Work instruction:
Use the forum thread about detecting changes in data.frame columns to answer these:
(a) Which rows were left when the asker tried duplicated?
(b) In what language is the duplist function written?
(c) What is the more efficient version called in data.table 1.8.11?

Extract:
________________

问题
I am trying to find a way to determine when a set of columns changes value in a data.frame. Let me get straight to the point, please consider the following example:
x<-data.frame(cnt=1:10, code=rep('ELEMENT 1',10), val0=rep(5,10), val1=rep(6,10),val2=rep(3,10))
x[4,]$val0=6
- The cnt column is a unique ID (could be a date, or time column, for simplicity it's an int here)
- The code column is like an code for the set of rows (imagine several such groups but with different codes). The code and cnt are the keys in my data.table.
- The val0,val1,val2 columns are something like scores.
The data.frame above should be read as: The scores for 'ELEMENT 1' started as 5,6,3, remained as is until the 4 iteration when they changed to 6,6,3, and then changed back to 5,6,3.
My question, is there a way to get the 1st, 4th, and 5th row of the data.frame? Is there a way to detect when the columns change? (There are 12 columns btw)
I tried using the duplicated of data.table (which worked perfectly in the majority of the cases) but in this case it will remove all duplicates and leave rows 1 and 4 only (removing the 5th).
Do you have any suggestions? I would rather not use a for loop as there are approx. 2M lines.
回答1:
In data.table
version 1.8.10 (stable version in CRAN), there's a(n) (unexported) function called duplist
that does exactly this. And it's also written in C and is therefore terribly fast.
require(data.table) # 1.8.10
data.table:::duplist(x[, 3:5])
# [1] 1 4 5
If you're using the development version of data.table
(1.8.11), then there's a more efficient version (in terms of memory) renamed as uniqlist
, that does exactly the same job. Probably this should be exported for next release. Seems to have come up on SO more than once. Let's see.
require(data.table) # 1.8.11
data.table:::uniqlist(x[, 3:5])
# [1] 1 4 5
回答2:
Totally unreadable, but:
c(1,which(rowSums(sapply(x[,grep('val',names(x))],diff))!=0)+1)

________________

Records shown:

O 5.709 8.38 1.882
O 4.306 10.673 1.921
Pb 5.613 3.368 2.342

A periodic cell (CrO36Pb12Ti5Zr6, net moment 2 μB), relaxed in DD-RSH-CAM:
60
Lattice="5.7339 -6.621 -4.7477 -2.867 8.2762 -4.7477 5.7339 6.621 4.7477" pbc="T T T"
O 4.215 2.439 -7.605
Cr 2.9 1.664 -6.295
O 4.189 0.827 -5.373
O 2.805 3.232 -5.39
O 5.711 -1.65 -5.339
O 1.423 5.779 -5.341
O 4.307 5.759 -5.336
O 7.155 5.806 -5.327
Pb 2.88 -1.566 -4.742
Pb 0.073 3.295 -4.74
Pb 5.771 3.322 -4.727
Zr 5.762 -0.015 -3.858
Zr 2.882 4.99 -3.858
Zr 8.628 4.973 -3.85
O 4.193 -0.865 -2.893
O 7.23 -0.885 -2.875
O 5.701 1.743 -2.901
O 4.338 4.035 -2.889
O 1.341 4.077 -2.896
O 7.064 4.097 -2.887
O 2.817 6.705 -2.88
O 8.544 6.741 -2.861
O 1.504 9.041 -2.888
O 4.211 9.045 -2.876
O 7.234 9.009 -2.858
Pb 5.789 -3.323 -2.392
Pb 2.953 1.711 -2.415
Pb 8.681 1.669 -2.385
Pb 0.068 6.676 -2.406
Pb 5.86 6.699 -2.384
Ti 8.621 -1.653 -1.483
Ti 2.886 -1.649 -1.486
Ti 0.014 3.322 -1.486
Ti 5.756 3.319 -1.488
Ti 2.884 8.3 -1.477
O 2.858 -0.02 -0.575
O 8.599 -0.019 -0.581
O 1.415 2.495 -0.577
O 4.307 2.469 -0.587
O 7.147 2.474 -0.58
O 10.053 2.464 -0.566
O 5.702 4.937 -0.577
O 7.152 7.428 -0.554
O 1.404 7.466 -0.59
O 4.257 7.458 -0.565
O 2.839 9.926 -0.571
O 4.301 12.421 -0.563
Pb 0.019 0.022 0.011
Pb 5.753 0.036 0.026
Pb 2.925 4.974 0.018
Zr 2.872 1.659 0.883
Zr 8.613 1.674 0.894
Zr 5.761 6.64 0.882
O 2.858 3.41 1.858
O 8.585 3.396 1.883
O 4.206 5.743 1.865
O 7.219 5.703 1.878
O 5.696 8.373 1.877
O 4.355 10.696 1.89
Pb 5.79 3.382 2.357

A periodic cell (CrO36Pb12Ti5Zr6, charge -1, net moment 3 μB), relaxed in DD-RSH-CAM:
60
Lattice="5.7339 -6.621 -4.7477 -2.867 8.2762 -4.7477 5.7339 6.621 4.7477" pbc="T T T"
O 4.221 2.438 -7.632
Pb 2.89 4.893 -7.094
Cr 2.867 1.655 -6.354
O 5.737 -1.68 -5.318
O 4.331 0.782 -5.309
O 2.845 3.363 -5.311
O 1.415 5.819 -5.313
O 4.315 5.802 -5.319
O 7.165 5.813 -5.34
Pb 2.894 -1.497 -4.757
Pb 0.1 3.291 -4.74
Pb 5.672 3.276 -4.733
Pb -2.861 8.27 -4.747
Pb 2.882 8.272 -4.711
Zr 5.735 0 -3.861
Zr 8.611 4.936 -3.871
Zr 2.872 4.965 -3.857
O 4.19 -0.853 -2.875
O 7.261 -0.873 -2.883
O 5.712 1.749 -2.888
O 4.353 4.043 -2.875
O 1.346 4.066 -2.877
O 7.064 4.087 -2.886
O 2.868 6.729 -2.885
O 8.578 6.698 -2.886
O 1.497 9.035 -2.89
O 7.223 9.042 -2.877
O 4.214 9.063 -2.894
Pb 2.943 1.712 -2.405
Pb 8.663 1.656 -2.391
Pb -0.04 6.688 -2.356
Pb 5.822 6.688 -2.379
Ti 2.882 -1.649 -1.485
Ti 8.605 -1.649 -1.488
Ti 0.013 3.32 -1.483
Ti 5.766 3.327 -1.49
Ti 2.878 8.278 -1.489
O 2.845 -0.007 -0.584
O 8.609 -0.006 -0.589
O 1.423 2.483 -0.586
O 4.31 2.467 -0.589
O 7.159 2.479 -0.585
O 10.05 2.455 -0.583
O 5.713 4.94 -0.581
O 1.447 7.447 -0.578
O 7.135 7.408 -0.558
O 4.274 7.458 -0.576
O 2.854 9.928 -0.593
O 4.29 12.424 -0.582
Pb 2.876 4.992 0.033
Zr 2.877 1.661 0.87
Zr 8.605 1.698 0.884
Zr 5.757 6.635 0.87
O 2.854 3.404 1.858
O 8.598 3.405 1.89
O 4.215 5.741 1.855
O 7.227 5.712 1.867
O 5.703 8.372 1.863
O 4.361 10.693 1.882
Pb 5.771 3.363 2.363
Relaxed structures: Hf2ZrS4Se2

In Hf2ZrS4Se2, one Se atom in 8 (next to 3 Hf) was replaced by As or Te. All runs used one cell of 36 atoms, in which the atoms and the lattice relaxed.

Hf2ZrS4Se2 (P3m1), relaxed in r2SCAN+D3(BJ) (our DFT code):
{"group": "P3m1", "cell": {"a": 3.682, "c": 17.95}, "sites": [["Hf", "1a", 0, 0, 0.0023], ["Hf", "1a", 0, 0, 0.6635], ["S", "1b", "1/3", "2/3", 0.081], ["S", "1c", "2/3", "1/3", 0.2475], ["S", "1c", "2/3", "1/3", 0.5861], ["S", "1c", "2/3", "1/3", 0.9237], ["Se", "1b", "1/3", "2/3", 0.417], ["Se", "1b", "1/3", "2/3", 0.753], ["Zr", "1a", 0, 0, 0.3259]]}

Hf2ZrS4Se2 (P3m1), relaxed in rVV10 (our DFT code):
{"group": "P3m1", "cell": {"a": 3.72, "c": 17.905}, "sites": [["Hf", "1a", 0, 0, 0.3367], ["Hf", "1a", 0, 0, 0.9977], ["S", "1b", "1/3", "2/3", 0.9178], ["S", "1c", "2/3", "1/3", 0.0776], ["S", "1c", "2/3", "1/3", 0.4151], ["S", "1c", "2/3", "1/3", 0.754], ["Se", "1b", "1/3", "2/3", 0.2449], ["Se", "1b", "1/3", "2/3", 0.5815], ["Zr", "1a", 0, 0, 0.6748]]}

Hf2ZrS4Se2 (P3m1), relaxed in r2SCAN+rVV10+SOC (our DFT code):
{"group": "P3m1", "cell": {"a": 3.683, "c": 17.964}, "sites": [["Hf", "1a", 0, 0, 0.0021], ["Hf", "1a", 0, 0, 0.6637], ["S", "1b", "1/3", "2/3", 0.0807], ["S", "1c", "2/3", "1/3", 0.2474], ["S", "1c", "2/3", "1/3", 0.5863], ["S", "1c", "2/3", "1/3", 0.9234], ["Se", "1b", "1/3", "2/3", 0.4172], ["Se", "1b", "1/3", "2/3", 0.7532], ["Zr", "1a", 0, 0, 0.326]]}

Hf2ZrS4Se2 (P3m1), relaxed in HSE06+D3(BJ) (our DFT code):
{"group": "P3m1", "cell": {"a": 3.641, "c": 17.327}, "sites": [["Hf", "1a", 0, 0, 0.0023], ["Hf", "1a", 0, 0, 0.6633], ["S", "1b", "1/3", "2/3", 0.0844], ["S", "1c", "2/3", "1/3", 0.2446], ["S", "1c", "2/3", "1/3", 0.5823], ["S", "1c", "2/3", "1/3", 0.9201], ["Se", "1b", "1/3", "2/3", 0.4204], ["Se", "1b", "1/3", "2/3", 0.7565], ["Zr", "1a", 0, 0, 0.3261]]}

Hf2ZrS4Se2 (P3m1), relaxed in optB88-vdW (CP2K):
{"group": "P3m1", "cell": {"a": 3.691, "c": 17.951}, "sites": [["Hf", "1a", 0, 0, 0.3365], ["Hf", "1a", 0, 0, 0.9965], ["S", "1b", "1/3", "2/3", 0.9173], ["S", "1c", "2/3", "1/3", 0.0758], ["S", "1c", "2/3", "1/3", 0.4145], ["S", "1c", "2/3", "1/3", 0.7552], ["Se", "1b", "1/3", "2/3", 0.2458], ["Se", "1b", "1/3", "2/3", 0.5828], ["Zr", "1a", 0, 0, 0.6757]]}

As substituting for Se (next to 3 Hf) in Hf2ZrS4Se2 (P3m1), 1 in 8, relaxed in r2SCAN+D3(BJ) (our DFT code) (doubtful: the k-mesh, or the interpolation on it, may be too coarse):
{"group": "P3m1", "cell": {"a": 7.336, "c": 18.018}, "sites": [["As", "1a", 0, 0, 0.7573], ["Hf", "1b", "1/3", "2/3", 0.0025], ["Hf", "1b", "1/3", "2/3", 0.6635], ["Hf", "3d", 0.33, 0.165, 0.6622], ["Hf", "3d", 0.3334, 0.1667, 0.0028], ["S", "1a", 0, 0, 0.0815], ["S", "1c", "2/3", "1/3", 0.2471], ["S", "1c", "2/3", "1/3", 0.5859], ["S", "1c", "2/3", "1/3", 0.924], ["S", "3d", 0.0002, 0.5001, 0.0815], ["S", "3d", 0.1665, 0.333, 0.924], ["S", "3d", 0.1666, 0.3333, 0.2471], ["S", "3d", 0.168, 0.3359, 0.5851], ["Se", "1a", 0, 0, 0.4168], ["Se", "3d", 0, 0.5, 0.4167], ["Se", "3d", 0.0002, 0.5001, 0.7536], ["Zr", "1b", "1/3", "2/3", 0.3256], ["Zr", "3d", 0.3334, 0.1667, 0.3256]]}

As substituting for Se (next to 3 Hf) in Hf2ZrS4Se2 (P3m1), 1 in 8, relaxed in rVV10 (our DFT code) (doubtful: the k-mesh, or the interpolation on it, may be too coarse):
{"group": "P3m1", "cell": {"a": 7.411, "c": 17.985}, "sites": [["As", "1a", 0, 0, 0.7598], ["Hf", "1b", "1/3", "2/3", 0.0023], ["Hf", "1b", "1/3", "2/3", 0.6632], ["Hf", "3d", 0.3299, 0.165, 0.6618], ["Hf", "3d", 0.3335, 0.1667, 0.003], ["S", "1a", 0, 0, 0.0828], ["S", "1c", "2/3", "1/3", 0.2457], ["S", "1c", "2/3", "1/3", 0.5845], ["S", "1c", "2/3", "1/3", 0.9229], ["S", "3d", 0.0004, 0.5002, 0.0828], ["S", "3d", 0.1664, 0.3327, 0.9228], ["S", "3d", 0.1666, 0.3332, 0.2457], ["S", "3d", 0.168, 0.3361, 0.5838], ["Se", "1a", 0, 0, 0.4182], ["Se", "3d", 0.0001, 0.5, 0.7556], ["Se", "3d", 0.0001, 0.5, 0.4182], ["Zr", "1b", "1/3", "2/3", 0.3249], ["Zr", "3d", 0.3334, 0.1667, 0.325]]}

As substituting for Se (next to 3 Hf) in Hf2ZrS4Se2 (P3m1), 1 in 8, relaxed in r2SCAN+rVV10+SOC (our DFT code) (doubtful: the k-mesh, or the interpolation on it, may be too coarse):
{"group": "P3m1", "cell": {"a": 7.341, "c": 17.986}, "sites": [["As", "1a", 0, 0, 0.757], ["Hf", "1b", "1/3", "2/3", 0.0017], ["Hf", "1b", "1/3", "2/3", 0.6637], ["Hf", "3d", 0.33, 0.165, 0.6629], ["Hf", "3d", 0.3334, 0.1667, 0.0022], ["S", "1a", 0, 0, 0.0811], ["S", "1c", "2/3", "1/3", 0.2471], ["S", "1c", "2/3", "1/3", 0.5862], ["S", "1c", "2/3", "1/3", 0.9233], ["S", "3d", 0.0003, 0.5002, 0.081], ["S", "3d", 0.1664, 0.3328, 0.9232], ["S", "3d", 0.1667, 0.3333, 0.2471], ["S", "3d", 0.1678, 0.3356, 0.5853], ["Se", "1a", 0, 0, 0.4173], ["Se", "3d", 0, 0.5, 0.4173], ["Se", "3d", 0.0005, 0.5002, 0.754], ["Zr", "1b", "1/3", "2/3", 0.3259], ["Zr", "3d", "1/3", "1/6", 0.3259]]}

As substituting for Se (next to 3 Hf) in Hf2ZrS4Se2 (P3m1), 1 in 8, relaxed in HSE06+D3(BJ) (our DFT code) (doubtful: the k-mesh, or the interpolation on it, may be too coarse):
{"group": "P3m1", "cell": {"a": 7.248, "c": 17.377}, "sites": [["As", "1a", 0, 0, 0.7617], ["Hf", "1b", "1/3", "2/3", 0.002], ["Hf", "1b", "1/3", "2/3", 0.6635], ["Hf", "3d", 0.3301, 0.1651, 0.662], ["Hf", "3d", 0.3333, 0.1667, 0.0027], ["S", "1a", 0, 0, 0.085], ["S", "1c", "2/3", "1/3", 0.2442], ["S", "1c", "2/3", "1/3", 0.5822], ["S", "1c", "2/3", "1/3", 0.9203], ["S", "3d", 0.0005, 0.5003, 0.0848], ["S", "3d", 0.1662, 0.3325, 0.92], ["S", "3d", 0.1667, 0.3333, 0.2442], ["S", "3d", 0.1681, 0.3361, 0.5812], ["Se", "1a", 0, 0, 0.4203], ["Se", "3d", 0, 0.5, 0.4203], ["Se", "3d", 0.0001, 0.5, 0.7573], ["Zr", "1b", "1/3", "2/3", 0.3258], ["Zr", "3d", 0.3334, 0.1667, 0.3259]]}

As substituting for Se (next to 3 Hf) in Hf2ZrS4Se2 (P3m1), 1 in 8, relaxed in optB88-vdW (CP2K) (doubtful: the k-mesh, or the interpolation on it, may be too coarse):
{"group": "P3m1", "cell": {"a": 7.356, "c": 18.019}, "sites": [["As", "1a", 0, 0, 0.7594], ["Hf", "1b", "1/3", "2/3", 0.0033], ["Hf", "1b", "1/3", "2/3", 0.6634], ["Hf", "3d", 0.33, 0.165, 0.6625], ["Hf", "3d", 0.3334, 0.1667, 0.0035], ["S", "1a", 0, 0, 0.0828], ["S", "1c", "2/3", "1/3", 0.2446], ["S", "1c", "2/3", "1/3", 0.5854], ["S", "1c", "2/3", "1/3", 0.924], ["S", "3d", 0.0001, 0.5, 0.0828], ["S", "3d", 0.1665, 0.333, 0.9241], ["S", "3d", 0.1666, 0.3332, 0.2446], ["S", "3d", 0.1679, 0.3359, 0.5846], ["Se", "1a", 0, 0, 0.4173], ["Se", "3d", 0.0001, 0.5, 0.4173], ["Se", "3d", 0.0004, 0.5002, 0.7551], ["Zr", "1b", "1/3", "2/3", 0.3242], ["Zr", "3d", 0.3333, 0.1667, 0.3242]]}

Te substituting for Se (next to 3 Hf) in Hf2ZrS4Se2 (P3m1), 1 in 8, relaxed in r2SCAN+D3(BJ) (our DFT code):
{"group": "P3m1", "cell": {"a": 7.383, "c": 18.087}, "sites": [["Hf", "1b", "1/3", "2/3", 0.0054], ["Hf", "1b", "1/3", "2/3", 0.6604], ["Hf", "3d", 0.3336, 0.1668, 0.0049], ["Hf", "3d", 0.3366, 0.1683, 0.6592], ["S", "1a", 0, 0, 0.0825], ["S", "1c", "2/3", "1/3", 0.2481], ["S", "1c", "2/3", "1/3", 0.5826], ["S", "1c", "2/3", "1/3", 0.9266], ["S", "3d", 0.166, 0.332, 0.5839], ["S", "3d", 0.1667, 0.3333, 0.2481], ["S", "3d", 0.1672, 0.3343, 0.9273], ["S", "3d", 0.5003, 0.0006, 0.0829], ["Se", "1a", 0, 0, 0.4159], ["Se", "3d", 0.0001, 0.5, 0.4159], ["Se", "3d", 0.0004, 0.5002, 0.7486], ["Te", "1a", 0, 0, 0.7637], ["Zr", "1b", "1/3", "2/3", 0.3257], ["Zr", "3d", 0.3333, 0.1667, 0.3257]]}

Te substituting for Se (next to 3 Hf) in Hf2ZrS4Se2 (P3m1), 1 in 8, relaxed in rVV10 (our DFT code):
{"group": "P3m1", "cell": {"a": 7.457, "c": 18.041}, "sites": [["Hf", "1b", "1/3", "2/3", 0.0053], ["Hf", "1b", "1/3", "2/3", 0.6607], ["Hf", "3d", 0.3337, 0.1669, 0.0049], ["Hf", "3d", 0.3365, 0.1683, 0.659], ["S", "1a", 0, 0, 0.0837], ["S", "1c", "2/3", "1/3", 0.2466], ["S", "1c", "2/3", "1/3", 0.5814], ["S", "1c", "2/3", "1/3", 0.9252], ["S", "3d", 0.1661, 0.3322, 0.5827], ["S", "3d", 0.1667, 0.3333, 0.2465], ["S", "3d", 0.1672, 0.3343, 0.926], ["S", "3d", 0.5003, 0.0006, 0.0841], ["Se", "1a", 0, 0, 0.4173], ["Se", "3d", 0.0001, 0.5001, 0.4174], ["Se", "3d", 0.0003, 0.5001, 0.7508], ["Te", "1a", 0, 0, 0.7657], ["Zr", "1b", "1/3", "2/3", 0.3249], ["Zr", "3d", 0.3333, 0.1667, 0.325]]}

Te substituting for Se (next to 3 Hf) in Hf2ZrS4Se2 (P3m1), 1 in 8, relaxed in r2SCAN+rVV10+SOC (our DFT code):
{"group": "P3m1", "cell": {"a": 7.382, "c": 18.109}, "sites": [["Hf", "1b", "1/3", "2/3", 0.0052], ["Hf", "1b", "1/3", "2/3", 0.6606], ["Hf", "3d", 0.3336, 0.1668, 0.0046], ["Hf", "3d", 0.3366, 0.1683, 0.6594], ["S", "1a", 0, 0, 0.0823], ["S", "1c", "2/3", "1/3", 0.248], ["S", "1c", "2/3", "1/3", 0.5828], ["S", "1c", "2/3", "1/3", 0.9264], ["S", "3d", 0.166, 0.332, 0.584], ["S", "3d", 0.1667, 0.3333, 0.248], ["S", "3d", 0.1672, 0.3343, 0.9271], ["S", "3d", 0.5003, 0.0006, 0.0827], ["Se", "1a", 0, 0, 0.416], ["Se", "3d", 0.0001, 0.5, 0.416], ["Se", "3d", 0.0004, 0.5002, 0.7487], ["Te", "1a", 0, 0, 0.7639], ["Zr", "1b", "1/3", "2/3", 0.3257], ["Zr", "3d", 0.3333, 0.1667, 0.3258]]}

Te substituting for Se (next to 3 Hf) in Hf2ZrS4Se2 (P3m1), 1 in 8, relaxed in HSE06+D3(BJ) (our DFT code):
{"group": "P3m1", "cell": {"a": 7.297, "c": 17.44}, "sites": [["Hf", "1b", "1/3", "2/3", 0.0053], ["Hf", "1b", "1/3", "2/3", 0.661], ["Hf", "3d", 0.3337, 0.1668, 0.0043], ["Hf", "3d", 0.3365, 0.1683, 0.6593], ["S", "1a", 0, 0, 0.0855], ["S", "1c", "2/3", "1/3", 0.2452], ["S", "1c", "2/3", "1/3", 0.5789], ["S", "1c", "2/3", "1/3", 0.9223], ["S", "3d", 0.1665, 0.3329, 0.5804], ["S", "3d", 0.1666, 0.3332, 0.2451], ["S", "3d", 0.1674, 0.3348, 0.9232], ["S", "3d", 0.5005, 0.0009, 0.086], ["Se", "1a", 0, 0, 0.4194], ["Se", "3d", 0.0002, 0.5001, 0.4194], ["Se", "3d", 0.5001, 0.0002, 0.7528], ["Te", "1a", 0, 0, 0.7671], ["Zr", "1b", "1/3", "2/3", 0.3258], ["Zr", "3d", 0.3333, 0.1667, 0.326]]}

Te substituting for Se (next to 3 Hf) in Hf2ZrS4Se2 (P3m1), 1 in 8, relaxed in optB88-vdW (CP2K):
{"group": "P3m1", "cell": {"a": 7.402, "c": 18.08}, "sites": [["Hf", "1b", "1/3", "2/3", 0.0055], ["Hf", "1b", "1/3", "2/3", 0.6605], ["Hf", "3d", 0.3339, 0.167, 0.0064], ["Hf", "3d", 0.3366, 0.1683, 0.6592], ["S", "1a", 0, 0, 0.0844], ["S", "1c", "2/3", "1/3", 0.2453], ["S", "1c", "2/3", "1/3", 0.582], ["S", "1c", "2/3", "1/3", 0.9271], ["S", "3d", 0.0002, 0.5001, 0.0845], ["S", "3d", 0.1661, 0.3322, 0.5832], ["S", "3d", 0.1667, 0.3333, 0.2453], ["S", "3d", 0.1668, 0.3335, 0.9275], ["Se", "1a", 0, 0, 0.4162], ["Se", "3d", 0.0001, 0.5001, 0.4163], ["Se", "3d", 0.0005, 0.5002, 0.7501], ["Te", "1a", 0, 0, 0.7649], ["Zr", "1b", "1/3", "2/3", 0.3241], ["Zr", "3d", 0.3333, 0.1667, 0.3241]]}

________________

Response below:
(a) Rows 1 and 4 only
(b) C
(c) uniqlist